I’ve been a fan of Lars’ music for a while, and he’s been one of the more creative artists around ever since he got started, so what surprised me about what he was saying wasn’t the content, but how badly we all needed to hear this record.

“Where Ya Been, Lars?” starts things off with a little insight into the recent doings of our favorite laptop rapper – touring, recording, producing, prepping an educational kids’ TV show featuring robots
and spiders teaching history, etc. etc. Again, the basics. He introduces us to his fourth album as the opener slides into “Zombie T-Rex,” an attack anthem packed with a scream-filled chorus and a hook resembling Matchbook Romance’s “Monsters.” Whether that’s intentional or not, it’s what I hear, and it is extremely fitting, because the track is a beast.

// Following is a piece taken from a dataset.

1. K2Ca6Si4O15 in P2/c: hybrid DFT (HSE06) computed minimum vertical gap between the valence and conduction bands 6.66 eV, computed band gap with SOC 6.66 eV
2. CrZrSbO6 in P42nm: hybrid DFT (HSE06) max abs(m) in Cr atomic spheres 2.48 μ_B
3. Mg2PtZn3 in R-3m: DFT (r2SCAN) bulk modulus B 104 GPa
4. C9H15NO in P21: r²SCAN+rVV10 O-site Vzz -13.6 ×10²¹ V/m², quadrupole asymmetry parameter for oxygen 0.41, size of the O NMR quadrupolar coupling CQ 8.43 MHz, position of the highest-frequency peak in the oxygen NQR spectrum 2.45 MHz, N-site Vzz -6.85 ×10²¹ V/m², quadrupole asymmetry parameter for nitrogen 0.27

With the news broadcast at the track’s conclusion depicting the reanimated prehistoric behemoth’s assault on San Francisco, trashing coffee shops and food trucks, I was expecting the sequel to “Hipster Girl” to show up next. Before we learn more about the next chapter of our BoHo adventurer, “Sublime With Rome (Is Not the Same Thing as Sublime)” lends hard support to the idea that it is always better to burn out bright than to fade away. Sometimes you’ve gotta know when to hang it up, boys.

I was listening to this album in my car the other day, and “Forgot About Jack” came on. Since it’s November and still seventy degrees, because of course it is, I had the windows down. A group of youths (Ugh. Youths.) were hanging out on the sidewalk, and I saw them nodding their heads to the beat. Well, joke’s on them, because little did they know they were LEARNING. MUAHHAHAHAHA. Take that, hooligans! Go read a book!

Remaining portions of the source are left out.